Re: [PATCH]: uniq: add "--group" option (original) (raw)

Hello Pádraig,

Pádraig Brady wrote, On 02/20/2013 08:47 PM:

On 02/20/2013 06:44 PM, Assaf Gordon wrote:

Hello,

Attached is a suggestion for "--group" option in uniq, as discussed here: http://lists.gnu.org/archive/html/coreutils/2011-03/msg00000.html http://lists.gnu.org/archive/html/coreutils/2012-03/msg00052.html

The patch adds two parameters: --group=[method] separate each unique line (whether duplicated or not) with a marker. method={none,separate(default),prepend,append,both) --group-separator=SEP with --group, separates group using SEP (default: empty line)

--group-sep is probably overkill. I'd just use \n or \0 if -z specified.

OK.

As for separation methods I'd just go with what we have for --all-repeated (but remove 'none' which wouldn't be useful with --group), as we've never had requests for anything else. so: --group={prepend, separate(default)}

I'd like to have at least "append" or "both", for the added convenience of downstream analysis. It's obviously a "nice-to-have" and not "must-have" feature, and can be implemented in other ways, but knowing that there will always be a terminating marker after a group (even the last group) makes downstream processing code simpler.

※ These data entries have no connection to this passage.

Simulation summary

compound, symmetry, system, functional, remark, result
isolated neutral He–As atom pair, -, "zero of energy at infinitely separated atoms, lowest electronic state obtained", scalar-relativistic MP2, not checked against measurements, interaction energy at a separation of 1.3 Å 4.706 eV; interaction energy at a separation of 1.4 Å 3.712 eV; interaction energy at a separation of 1.5 Å 3.095 eV; interaction energy at a separation of 1.6 Å 2.705 eV; interaction energy at a separation of 1.8 Å 1.840 eV; interaction energy at a separation of 2 Å 1.029 eV
elementary step Si3H8* → SiH3SiH2* + SiH3* over silicon-terminated ZrSi2(021) indexed with c < a < b, -, -, rev-vdW-DF2, not checked against measurements; a pose with a barely broken bond is lower, ΔE_rxn (species adsorbed separately) -1.77 eV
the reaction Ru(PhEt)(chd)* → Ru(cyclo[C(CHCH3)CHCHCHCHCH])(chd)* + H* on Ru(0001) precovered with 3.8 NH per nm², -, "1.59 nm² cell, PhEt: ethylbenzene, chd: 1,3-cyclohexadiene", r2SCAN+rVV10//rev-vdW-DF2, the same calculation in rev-vdW-DF2 missed its lab check on clean surfaces' barriers, "forward activation barrier from the adsorbed reactant 0.43 eV; transition-state energy relative to that on the clean surface, both referenced to the gas phase 0.80 eV"
gas-phase reaction ZrF2(OH)2 → ZrF(OH)2 + F, -, -, CCSD(T)//PBE0-D3(BJ), not checked against measurements, "bond dissociation enthalpy, ΔH_298 646.4 kJ mol⁻¹"
α-cristobalite SiO2(101) with a single-silanol density of 4.9 nm⁻², -, "band of the antisymmetric Si-O stretch of O bonded to two Si (one mode per cell) at the reacting site after the step O-H* + SiPh(OMe)3 → O-SiPh(OMe)2* + MeOH, slab model with a cell area of 1.6 nm²", rev-vdW-DF2, not checked against measurements; the product may have lower forms, out-of-plane IR intensity per cell 160 km/mol
In2O3 in the amorphous state, -, metal with a share of the trapped electrons at an O vacancy holding one H (charge -1; with two electrons trapped on metals), HSE06 ΔSCF on r2SCAN geometries, not checked against measurements; a learned potential made the glass; most sites may ionize in a larger cell; some sites include a lasting rearrangement of the glass; most sites are probably less stable than at charge +1, "In 3d XPS BE shift variability between sites where the probed atom is In (1 SD, n = 5) 0.24 eV"
gaseous HfF4(thf), -, name: tetrafluoro(tetrahydrofuran)hafnium, binary-encounter-Bethe (BEB) theory on Hartree-Fock orbitals with an ωB97M-V threshold, not checked against measurements; Hartree-Fock's electronic state may differ from DFT's, ionization rate constant Kiz for Maxwellian electrons at Te = 2 eV 8.1e-17 m³/s; ionization rate constant Kiz for Maxwellian electrons at Te = 3 eV 1e-15 m³/s; ionization rate constant Kiz for Maxwellian electrons at Te = 5 eV 1e-14 m³/s; ionization rate constant Kiz for Maxwellian electrons at Te = 10 eV 7.8e-14 m³/s
gas-phase atomization of SF to S + F, -, -, ωB97M-V//ωB97X-D3(BJ), not checked against measurements, BDE at 0 K 3.75 eV
the gas-phase reaction HfCl(NMe2)3 → HfCl(NMe2)2 + NMe2, -, -, ωB97M-V//PBE0-D3(BJ), not checked against measurements, "bond dissociation enthalpy, ΔH_298 402.8 kJ mol⁻¹; ΔG_rxn at 298 K and 1 bar 343 kJ mol⁻¹; ΔG_rxn at 500 K and 1 bar 302 kJ mol⁻¹; ΔG_rxn at 700 K and 1 bar 262 kJ mol⁻¹"
otherwise H-covered 4H-SiC(000-1) with bilayer steps, -, "reaction SiH3CH3(g) → SiH2CH3* + H* (dissociative adsorption) at two neighbouring atoms of a step's edge (bare Si and bare Si), 2.62 nm² cell", transition-state theory on rev-vdW-DF2//r2SCAN+rVV10, r2SCAN+rVV10 missed its lab check on barriers; a barrierless path may exist; a spin crossing wasn't calculated; a structure isn't fully relaxed; its electronic state is in doubt, "lg(r/s⁻¹) per free surface site, gas → TS, 1 Torr, 1100 °C 3.6; lg(r/s⁻¹) per free surface site, gas → TS, 1 Torr, 1350 °C 3.5; lg(r/s⁻¹) per free surface site, gas → TS, 1 Torr, 1600 °C 3.5"
the reaction SiH2* → SiH* + H* on Si-terminated TaSi2(10-12), -, -, harmonic transition-state theory on RPBE//rev-vdW-DF2, -, "log10 of the forward rate constant in s⁻¹ at 200 °C 13.0; log10 of the forward rate constant in s⁻¹ at 300 °C 13.1; log10 of the forward rate constant in s⁻¹ at 400 °C 13.1; log10 of the reverse rate coefficient in s⁻¹ per surface site at 300 °C, for unit coverages of the reacting species 11.2"
Ni2Si, Pnma, "free-standing 0.18 nm thick (010) film, 1 atomic layer", DFT (r2SCAN), "this method missed its lab check on elements' work functions; magnetic here, unlike the bulk, perhaps spuriously", workfunction ϕ 5.19 eV
amorphous InGaZnO4, -, "O atom (bonded to 1 In, 1 Ga and 2 Zn; 2.75 Å from the defect) at interstitial H (charge +1; as a hydroxyl; nearest metals Ga at 2.5 Å, Zn at 2.5 Å, Zn at 2.7 Å, Ga at 2.8 Å and Ga at 3.0 Å)", DFT (r2SCAN), such values missed their lab check; a learned potential made the glass; includes a lasting rearrangement of the glass, electric quadrupole coupling constant C_Q of the O-17 nucleus -2.55 MHz; η (EFG) 0.80
Al, Fm-3m, "fluorine interstitial at a coherent twin boundary (CTB) lying on (111), relative to the most stable bulk site", r2SCAN (VASP), not checked against measurements, site energy at 0.0 Å from the fault center with 3 Al neighbors 0.169 eV; site energy at 1.7 Å from the fault center with 4 Al neighbors -0.024 eV; site energy at 2.9 Å from the fault center with 4 Al neighbors -0.012 eV; site energy at 4.1 Å from the fault center with 4 Al neighbors -0.018 eV
Mn substituting for Si at the (112)[1-10] symmetric tilt grain boundary in C11b MoSi2, -, 1.22 solute atoms per nm², DFT (r2SCAN), the functionals differ on the solute's moment, local magnetic moment on the Mn solute 3.49 μB
aqueous cleavage of the Si-O bond of SiF2-O in the ring SiF2O(SiH2O)4 (a cluster model of SiO2) by OH⁻, -, "with 3 extra explicit water molecules and 1 M etchant, via an associative route", LC-ωPBE-D3(BJ)/SMD//B3LYP-D4, this method missed its lab check; the change with temperature is unreliable, "log₁₀(k_TST/s⁻¹) per bond (80 °C, [etchant] = 1 M) 3.1"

Typical example: $ cat INPUT | uniq --group=append |
awk '$0!="" { ## item in the group, collect it } $0=="" { ## end of group, do something }'

Without the final group marker, any downstream code will require two points of "group processing": when a marker is found, and at EOF. Something like:

$ cat INPUT | uniq --group=append |
awk '$0!="" { ## item in the group, collect it } $0=="" { ## end of group, do something } END { ## end of last group, do something, duplicated code }'

Similar reason for having "both", as it ensures there I can put any special initialization code in the group-marker case, and doesn't need to duplicate it in a separate 'BEGIN{}' clause (Of course, this doesn't have to be awk - can be perl/python/ruby/whatever that will do downstream processing).

I realize it's not a "make-or-break" feature - but if we're trying to make text processing easier, I believe "append/both" makes it even easier.